I sincerely wish I could say that I had more legitimate issues to worry about but…. I don’t. I mean, besides feeling super broke as any college student should, I don’t have real world, big people problems. My husband hasn’t left me, no body beats me, I don’t live on the streets, and I’m not a struggling teen mother. For whatever reason though, I waste my time and these tiny problems that won’t matter a year from today. I continuously try to figure people out when I know that it is impossible. I’ll never know why I can’t shake my feelings from a certain person despite all of the issues and confusion it has caused. I’ll never know why I didn’t get what I wanted at that time… I’ll never understand why things like that never seem to go my way and I’ll bitch about it until I tire myself out. (Which takes some time, mind you…) Human beings are so complicated, with their every thought and every emotion and every spoken word or unspoken word. One person can mean one thing, while the other takes it as something TOTALLY different. I just want to find an island where I can run to and forget that I have such frivolous worries…. I wish I could stop this ridiculous idea of a storybook romance becoming a reality. But ever since I was a child, I’ve always wanted these stories in my life. Beautiful tales that I could tell my children someday…. but try as I may, I don’t have these wonderful stories. I just have experiences, some good, some bad. How do I stop thinking about everything the way that I do? How do I just…. live?

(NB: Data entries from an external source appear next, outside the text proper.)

bunsenite (NiO), (001) slab, t$_{film}$ = 6.3 Å by RPBE (remark: not the ground state) → net spin moment 0.85 μ_B/atom
monoclinic Br3 I3 K2 Li3 Tl1 (Cm, no. 8) by PET-MAD-S 1.6 (machine-learned potential) → formation enthalpy -1.61 eV/atom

{"compound": "tetragonal Y3CBi", "space_group": "#127", "method": "PET-OMAD-S (machine-learned potential)", "remark": "doubtful; without LO-TO splitting", "top optical phonon [cm-1]": 414}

Calculated properties

With AM05, we obtain for CsSrBr3 (Pnma) a calculated electronic band gap of 4.37 eV.
With CHGNet 0.3.0 (machine-learned potential), we obtain for Mg2NbO3 (C2/m) a compression modulus of 200 GPa.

Computed values

* diamond cubic Si (Fd-3m), interstitial C atom complexed with a substitutional Sn impurity, charge -1, spin 1/2, about Cs symmetry, nucleus: Si with 1 C at 1.76 Å and 2 Si at 2.29 Å, with the most spin: PBEsol on HSE06 geometries (remark: probably depends on the cell's size) Voronoi spin population of the atom 0.207 electrons
* monoclinic HfO2, O-site S, charge -1, spin 1/2, on the O site with 3 Hf at a mean 2.08 Å, about C1 symmetry, nucleus: Hf with 7 O at 2.05 to 2.24 Å, 3.49 Å from the atom with the most spin: r²SCAN on HSE06 geometries Voronoi spin population of the atom 0.016 electrons
* beta-Si3N4, Si-site Fe, charge -1, spin 5/2, about Cs symmetry, nucleus: Si with 4 N at 1.68 to 1.75 Å, 3.05 Å from the atom with the most spin, mean of 2 alike: hybrid DFT (HSE06) Voronoi spin population of the atom 0.014 electrons, s-orbital spin population in the atom's PAW sphere 0.002 electrons, p contribution to the site's PAW-sphere spin magnetisation 0.004 electrons, integrated d spin density inside the atomic PAW sphere 0.005 electrons
* zinc-blende SiGe (F-43m), vacancy of Si next to interstitial H, an ordered alloy, charge -2, spin 1/2, about Cs symmetry, nucleus: Si with 4 Ge at 2.40 to 2.43 Å, 4.47 Å from the atom with the most spin, mean of 2 alike: hybrid DFT (HSE06) Voronoi spin population of the atom 0.010 electrons, s-orbital spin population in the atom's PAW sphere 0.001 electrons, p contribution to the site's PAW-sphere spin magnetisation 0.004 electrons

{"formula": "doubly ordered perovskite NaHoNiWO6", "xc": "r²SCAN+U", "Na RMS displacement per axis at 298 K [angstrom]": 0.110, "Ho RMS displacement per axis at 298 K [angstrom]": 0.066, "Ni RMS displacement per axis at 298 K [angstrom]": 0.065, "W RMS displacement per axis at 298 K [angstrom]": 0.056, "O RMS displacement per axis at 298 K [angstrom]": 0.078}
{"formula": "Ca2PtO4", "sg": "Pbam", "xc": "r²SCAN", "Ca RMS displacement per axis at 298 K [angstrom]": 0.077, "Pt RMS displacement per axis at 298 K [angstrom]": 0.054, "O RMS displacement per axis at 298 K [angstrom]": 0.075}
{"formula": "MnGaAlSe4", "sg": "I-4", "xc": "r²SCAN+rVV10", "Mn RMS displacement per axis at 298 K [angstrom]": 0.117, "Ga RMS displacement per axis at 298 K [angstrom]": 0.103, "Al RMS displacement per axis at 298 K [angstrom]": 0.106, "Se RMS displacement per axis at 298 K [angstrom]": 0.106}
{"formula": "Ag2CdGeS4", "sg": "I-42m", "xc": "r²SCAN", "Ag RMS displacement per axis at 298 K [angstrom]": 0.195, "Cd RMS displacement per axis at 298 K [angstrom]": 0.142, "Ge RMS displacement per axis at 298 K [angstrom]": 0.103, "S RMS displacement per axis at 298 K [angstrom]": 0.130}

First-principles data

AM05 predicts that stannite Cu2CdSnSe4 (space group I-42m) has a volume of 24.5 Å³ per atom. Measurements on it find a volume of 24.26 Å³/atom (diffraction).

r²SCAN gives Sn4ZnSe5 (space group I4) a volume of 26.7 Å³ per atom.

rev-vdW-DF2 gives Sn3Zr2SSe9 (space group P3m1) a volume of 25.5 Å³ per atom.

GGA-PBEsol predicts that Pt2NiAl3 (space group P-4m2) has a volume of 16.4 Å³ per atom.

PET-OMAD-S (machine-learned potential) predicts that Ag2Sn3 (space group P6_3/mmc) has a volume of 23.7 Å³ per atom.

rev-vdW-DF2 gives Ta5W3 (space group Im-3m) a volume of 17.1 Å³ per atom.

PET-OMat-S (machine-learned potential) predicts that MgWSe4 (space group P2/c) has a volume of 24.2 Å³ per atom.

EAM (force field) predicts that CoAg8 (space group I4/mmm) has a volume of 16.4 Å³ per atom.

r²SCAN gives Mg4VO5 (space group I4/m) (parallel (FM) spin order) a volume of 9.5 Å³ per atom.

r2SCAN+rVV10 predicts that B2 CoSi ((001)-plane biaxial strain: -4.5%) has a volume of 10.2 Å³ per atom.

DFT-LDA gives In4Te2SeS (space group R3m) a volume of 29.8 Å³ per atom.

DFT-LDA predicts that VPbO2 (space group R-3m) has a volume of 13.9 Å³ per atom.

HSE predicts that Cs2RbTaS2Se2 (space group P2) has a volume of 38.6 Å³ per atom.

DFT-LDA gives CdI2-type HfTe2 ((0001)-plane biaxial strain: -1.2%) a volume of 26.9 Å³ per atom.

r²SCAN predicts that RePdO4 (space group P2_1/c) has a volume of 11.1 Å³ per atom.

r²SCAN gives Sr4CdS5 (space group I4/m) a volume of 26.2 Å³ per atom.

DFT results

PBE gives Co2InGe (Fm-3m) a magnetization M of 0.34 μB per atom.
PBEsol gives Pb2ZrTiO6 (P4mm) (+2.4% biaxial strain in the (001) plane) an a-axis length of 4.090 Å, a unit-cell edge length c of 8.163 Å, a density of 7.899 g/cm^3, a mean nearest-neighbor separation of 2.087 Å, a smallest first-neighbour distance of oxygen of 1.785 Å and a maximum first-shell bond length around oxygen of 2.078 Å.
LDA predicts that a freestanding sheet of CoCrCl₆ (uniaxial strain εxx = +4%, x ∥ shortest lattice vector) has an electron affinity χ of 5.52 eV.
LDA gives Zr6CoAl2 (P-62m) (+4.5% uniaxial strain along [11-20]) a calculated energy band gap of 0.00 eV.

1. hexagonal LaNiSb (P63/mmc), silicon replacing antimony, site fraction 1/8: r²SCAN density of states within about 0.4 eV of the Fermi level 0.543 states/eV per atom
2. monoclinic In6Al2N5P3 (Cm), neutral vacant indium site (site 6 of 6), 32-site supercell: HISS density of states within about 0.4 eV of the Fermi level 0.263 states/eV per atom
Q: What does r²SCAN give for monoclinic cesium metaphosphate (P21/c, monoclinic)?
A: The volume is 18.7 Å3/atom.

First-principles data

When a neutral Cl-on-Se antisite (Cl_Se) in a sheet of ScSeCl (36-atom simulation cell) is calculated with DFT-LDA, the calculated largest gap near EF is 1.414 eV and the calculated occupied-unoccupied gap is 0.000 eV. When a neutral Zn vacancy (site 1 of 4) in MgZn7O8 (C2) (32-atom cell) is calculated with HSE06 hybrid DFT (remark: doubtful: the result may owe much to the strain of another method's geometry), the calculated largest gap near EF is 1.890 eV and the calculated occupied-unoccupied gap is 0.305 eV. We ran HSE06+D3(BJ) on B2AsP (P-4m2) and found that its calculated largest gap near EF is 1.805 eV and its calculated occupied-unoccupied gap is 1.805 eV. We ran DFT (PBEsol) on F substituting for O (F_O) (next to 1 B and 1 P) in BaBPO5 (P3_121) (1-in-15 replacement) and found that its calculated largest gap near EF is 3.377 eV and its calculated occupied-unoccupied gap is 1.213 eV.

With r2SCAN+rVV10, we obtain for cryolithionite (Na3Li3Al2F12) a net spin moment of 0.0 μ_B/atom.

Computed values

compound & space group & case & functional & remark & result & experiment \\
\hline
delafossite AgInO2 & R-3m & vanadium on the Ag site, 1 out of 13 & HSE & doubtful: the moment doesn't fit the electron count, so bands are partly filled on this k-mesh & theoretical widest gap near the Fermi level 0.647 eV; theoretical gap between filled and empty levels 0.000 eV; net spin moment of the cell 2.25 μB; largest spin moment on one atom 1.842 μB & undoped AgInO2 (3-layer polytype, R-3m): band gap 2.05 eV (powder, diffuse reflectance) \\
ordered WS1.4Se0.6 & - & free-standing 2D crystal & HISS & - & theoretical widest gap near the Fermi level 2.428 eV; theoretical gap between filled and empty levels 2.428 eV & - \\
orthorhombic InAlPAs & I212121 & neutral Al vacancy defect, supercell size: 32 atoms & HSE & - & theoretical widest gap near the Fermi level 1.480 eV; theoretical gap between filled and empty levels 0.000 eV & - \\
wurtzite-stannite Cu2ZnSiS4 & - & Se on the S site (site 1 of 3), 1 out of 16 & r²SCAN & - & theoretical widest gap near the Fermi level 1.707 eV; theoretical gap between filled and empty levels 1.707 eV & undoped Cu2ZnSiS4 (orthorhombic, wurtzite-derived, Pmn21): band gap 3.25 eV \\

{"compound": "Mo₃SSe₅", "space_group": "P3m1", "method": "HSE06", "calculated bandgap energy [eV]": 0.0}
{"compound": "CsTlBa2Br6", "space_group": "R3", "method": "PBEsol", "calculated bandgap energy [eV]": 4.3}
{"compound": "Cu2GaScTe4", "space_group": "I-4", "method": "evGW@r2SCAN", "calculated bandgap energy [eV]": 1.6}
{"compound": "diyttrium triselenide (Y₂Se₃)", "space_group": "C2/c", "method": "evGW0@r2SCAN", "calculated bandgap energy [eV]": 2.5}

Formula  Space group  System  Theory  Result  expt.
B2BiO6Sb  No. 4  -  hybrid DFT (HSE06)  calculated minimum direct band gap 5.31 eV; calculated band gap including spin-orbit coupling 4.79 eV; mass per unit volume 2.97 g/cc; signed distance to the hull of all other phases (positive above) 41 meV/atom  -
AsFeLiO5  No. 13  -  r²SCAN+U  heat of formation -1.48 eV per atom  -
Ge4Pt4Sr  No. 137  -  DFT (r2SCAN)  V/N 18.9 A^3/atom  -
BNbNi  No. 63  (010) facet  RPBE  oxygen adsorption energy calculated with the RPBE functional -0.88 eV  -
RbF  Amm2  -  hybrid DFT (HSE06)  calculated energy gap 8.08 eV  RbF (Fm-3m): band gap = 10.4 eV
Ca2Ge2Sc3Si3  No. 63  -  DFT-PBE  net magnetic moment μ 0.00 μB per atom  -
BBeGdIr3  No. 194  -  DFT (r2SCAN)  mass per unit volume 15.19 g/cc; signed distance to the hull of all other phases (positive above) 15 meV/atom; cohesion energy 6.63 eV per atom; D(EF) 0.27 per eV per atom  -
Fe7Si2Ti  No. 166  -  r²SCAN+rVV10  V/N 11.1 A^3/atom  -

Calculated properties

According to HSE, K2AgIrCl6 (P-3m1, no. 164) (+0.5% axial strain in the [1-100] direction) has a cell length a of 7.000 Å, a c-axis length of 6.873 Å, a mass per unit volume of 3.378 g/cm3, an average nearest-neighbor distance of 2.575 Å, a shortest Cl–neighbor distance in the first coordination shell of 2.354 Å and a longest Cl–X distance (X = first-shell neighbor) of 2.354 Å. According to GGA-PBEsol, AuIn2 (I4/mcm) has an electronic density of states near the Fermi level (within about 0.2 eV) of 0.365 states/eV per atom. According to GGA-PBEsol, YGaAl2N4 (Pmm2, no. 25) (+2.4% axial strain in the [010] direction) has a total (electronic + ionic) dielectric constant of 11.4. According to PET-OMat-S (machine-learned potential), Pd4GeSi (P4/mmm) has a lowest optical-branch frequency at the BZ center (negative for an imaginary mode) of 102.4 cm⁻¹. At the HSE level, GaAl3BAs5 (R3m, no. 160) (ε_biax = +1.5% in the (0001) plane, all other strains zero) shows a calculated energy gap of 0.85 eV. According to GFN1-xTB (tight binding), Cu2HgBr2ClI (P1) has a calculated energy gap of 2.40 eV. According to TPSS, TiMoN2 (P312, no. 149) has an electronic density of states near the Fermi level (within about 0.4 eV) of 0.328 states/eV per atom. At the GGA-PBEsol level, calcium indium oxide (Cmcm, no. 63) (+1% (100) biaxial strain) shows a strain energy per atom of 2.405 meV per atom and a mean in-plane stress σ∥ (positive = tensile) of 3.027 GPa. According to OFR2, Ir2Si3 (P6_3/mmc, no. 194) has an electronic density of states near the Fermi level (within about 0.2 eV) of 0.307 states/eV per atom. At the GGA-PBEsol level, CrCoPd2 (P4/mmm) (remark: doubtful) shows a net magnetization of 0.31 μB per atom. According to r²SCAN, LaLuNi6Cu4 (P6/mmm, no. 191) has a volume per atom of 13.9 Å3/atom. According to r2SCAN+D3(BJ)-ATM, Rb2TeBr3Cl3 (Cm, no. 8) (remark: doubtful) has an electron effective mass of 0.54 m₀. At the r²SCAN level, Lu2Sc2InN5 (R3m, no. 160) (remark: without LO-TO splitting) shows an ω_max(Γ) of 626 cm⁻¹. According to HSE, CsNbOBrCl3 (P1) (on the lattice of CsVOBrCl3) has a calculated energy gap of 3.40 eV. At the GGA-PBEsol level, Ti5Pb (Cmmm, no. 65) shows a volume per atom of 17.7 Å3/atom. At the r2SCAN+D3(BJ) level, BaTa2As2O11 (R-3m, no. 166) shows a heat of formation of -2.45 eV atom⁻¹.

It’s a little odd when someone asks you to leave, even in the nicest way, from their home because you can’t…. satisfy them. But then, they decide to tell you about how their mother is coming into to with as little subtlety as possible. But you’re so offended about not getting what you want that you don’t even pay attention and then they become offended because you’re not listening. So then you think the initial problem is that you can’t put out so they’re telling you to leave because you’re of no use. Only then, you aren’t sure if you’re the asshole because you’re misinterpreting the situation and being rude, or if they’re the asshole because they stop all of the action and then ask you to leave. And somehow, after, you end up rambling on and on about how strange the occurrence and what to make of it until you start coming up with all these different theories about what went wrong or why it happened. And yet, you come up with nothing feasible. I’m not even sure if it makes sense to me and I was there…. Weird, huh? And the entire issue with “mother being in town” has nothing to do with anything so that throws you off even more and your left with too many question and zero answers. Why would anyone mention their mother being in town after all of that? It just seems more odd the longer I think about it, so I chose to write it and leave it here. Crumple it into a ball, place it in a little box, lock it, and put it away.
Why do people say things if they don’t mean them? Why do people lie and cheat and hurt other people?
Why is it that there’s this never ending cycle where a bitch hurts a guy and so he becomes a heartless asshole and then he hurts a nice girl so she becomes a bitch and the cycle continues?
Why do people get caught up in that?
I have all these questions and no answers. I suppose I just don’t understand how my generation works. Or maybe I’m nothing like them so I feel like an alien who has feelings and doesn’t say things without meaning them.